As a preliminary to its report on the adjourned inquest, the Cork Examiner pronounced glowingly on Down’s background and reputation: ‘The deceased gentleman was one of the Assistant County Surveyors under the Cork County Council, and also an earnest and prominent member of the Cork County Board, G.A.A., of which he was chairman for a number of years, and it can therefore be readily understood that he was well and widely known. The late Mr Down had an extremely brilliant collegiate course, winning many distinctions at his examinations, and had Providence spared him, he would undoubtedly have advanced to the front rank of his profession [as an engineeer]. The fact has got to be added that, upright and genial, he lived in the esteem and respect of these and the other circles in which he moved. . . .’ Down left a bereaved wife and children, ‘respected relatives’, and numerous grieving friends. His brother John J. Down was Clerk of Works for Cork city. See CE, 13 Feb. 1919. In 1911 James Nicholas Down resided with two younger brothers and a younger sister in the home of his father, the widower and railway-station master William Samuel Down, in house 20 in Dunisky (Mashanaglass) in Cork city.

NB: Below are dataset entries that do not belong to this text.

Machine-learning estimates for known or invented materials:

Task: estimate the ML-r2SCAN result for amorphous W28Nb27Ca23Ti22 oxide (remark: a learned potential made the glass).
Answer: static dielectric constant 16

Q: What does ML-HSE06 give for As4 In5 P3 Ta4 (Cm)?
A: The formation energy is -0.4 eV/atom.

Task: estimate the ML-r2SCAN result for Cd1 F1 P2 Sr5 (I4/mcm).
Answer: hole mass 1.1 m_e

Q: What does ML-r2SCAN+rVV10 with HSE06 band edges give for Pb(111) on an orthorhombic perovskite-type CaZrO₃(001) substrate?
A: The electron barrier is 1.9 eV.

Task: estimate the ML-r2SCAN+rVV10 result for glassy Y₁₉.₆Al₁₀.₄Lu₁₀O₆₀ (remark: a learned potential made the glass).
Answer: formation energy -3.7 eV/atom

Q: What does ML-r2SCAN give for Hf on a 4H-SiC(000-1) substrate?
A: The interface energy is -0.5 J/m².

Q: What does ML-HSE06 with spin–orbit coupling give for the In₀.₃₇₅Al₀.₅₆₂₅Ga₀.₀₆₂₅P/InAlAs (In fraction 0.1875) interface on a (001) InP substrate (remark: this method failed a lab check)?
A: The hole barrier from the first layer into the second is -0.2 eV.

Q: What does ML-r2SCAN give for TiS on a SiGe(001) substrate?
A: The interface energy is 1.2 J/m².

Q: What does ML-r2SCAN+rVV10 give for S4 Ti1 Zr1 (P2/m)?
A: The bulk modulus is 39 GPa.

Task: estimate the ML-r2SCAN+rVV10 result for ZnGeN₂(010) on RbPrSe₂(0001) (remark: this method failed a lab check).
Answer: work of separation 0.3 J/m²

Task: estimate the ML-r2SCAN result for Rh1 Ti1 W1 (Cmcm).
Answer: shear modulus 85 GPa

Task: estimate the ML-r2SCAN result for O7 Pt2 Ra2 (R-3m).
Answer: predicted band gap 0.0 eV

Task: estimate the ML-r2SCAN+rVV10 with HSE06 band edges result for ThSe₂(100)/Ga₂AsP(100) [zincblende (110)].
Answer: valence offset (film less substrate) -0.6 eV

Q: What does ML-r2SCAN give for C1 Mn2 (P-3m1) (remark: without LO-TO splitting)?
A: The highest zone-center phonon frequency is 611 cm-1.

Task: estimate the ML-r2SCAN on a learned potential's paths result for La migration by the vacancy mechanism in La2AgGe3N2 (R32) (path: the easiest).
Answer: migration barrier 2.3 eV

Task: estimate the ML-r2SCAN+rVV10 result for glassy germanium-silicon-antimony-sulfur (17 at.% Ge, 45 at.% Si, 8 at.% Sb and 30 at.% S) (remark: a learned potential made the glass).
Answer: formation energy -0.1 eV/atom

Task: estimate the ML-r2SCAN+rVV10 result for H2 K1 O3 P1 S1 (001) (Cm).
Answer: ionization energy 5.8 eV

Task: estimate the ML-r2SCAN+rVV10 result for glassy Si₂₅.₂B₅.₆Sc₄.₂O₆₅ (remark: a learned potential made the glass).
Answer: Young's modulus 58 GPa

Task: estimate the ML model of the study of a defect (r2SCAN+rVV10, against HSE06's band edges, with one trapped carrier's self-interaction removed) result for Sb replacing Te in Cd1 Mg1 Te2 (P-4m2) (remark: further charges may be stable).
Answer: defect's formation energy in mid-gap, under the growth that favours it 0.9 eV

Task: estimate the ML-r2SCAN result for the Ba_Zn–Zn_Ba double antisite in Ba1 O2 Zn1 (Pnma) (charge: 0).
Answer: energy to exchange two nearby atoms 3.4 eV

Task: estimate the ML-r2SCAN+rVV10 with HSE06 band edges result for Nb₃Ge(111)/SrNiF₆(11-20) (remark: this method failed a lab check).
Answer: electron barrier 0.5 eV

Task: estimate the ML-r2SCAN result for As1 Ba1 F7 (P-1) (at 300 K).
Answer: isotopically pure lattice thermal conductivity 0.8 W/(m K)

Task: estimate the ML-r2SCAN+rVV10 with HSE06 band edges result for CaTe(100)/CaMg₂Sb₂(0001).
Answer: valence offset (film less substrate) -1.0 eV

Q: What does ML-r2SCAN+rVV10 give for Pd1 Rb2 Sb2 (Cmcm)?
A: The hole mass is 1.4 m_e.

The injured Michael Cotter told the subsequent inquest jury that on the night of 1-2 February 1919 he had pointed out the assailants to three policemen who came on the scene, and that he had asked the police to take their names and addresses for beating him up. But according to Cotter, the police had allowed the assailants to leave, and one policman had even told Cotter ‘to go home and wash his face’. (A head constable denied that the police had come into contact with the assailants that night. He also denied that the police knew anything directly about how Down had been assaulted or who had beaten him.) Coroner William Murphy stated at the inquest that the assaults on Down and Cotter had been ‘quite unprovoked’; Murphy added that James Down ‘was in no way quarrelsome with any of the four men who so brutally attacked him, and as a matter of fact, he [Down] was proceeding homewards with his friends when he was deliberately followed by the four men and subjected to terrible treatment. Mr Down and all his companions appeared to have been assaulted and very badly beaten.’ Coroner Murphy seriously faulted the conduct of the police on the occasion. The inquest jury simply found that Down had ‘died from tetanus poisoning caused as a result of injuries inflicted by four men unknown’. See CE, 19 Feb. 1919.
The police, on the other hand, considered the Sinn Féiner James Down to be a quarrelsome man when under the influence of drink, and thought that he had given offence to the four men who had attacked him. See RIC Monthly Report, Cork City and East Riding, Feb. 1919 (CO 904/108).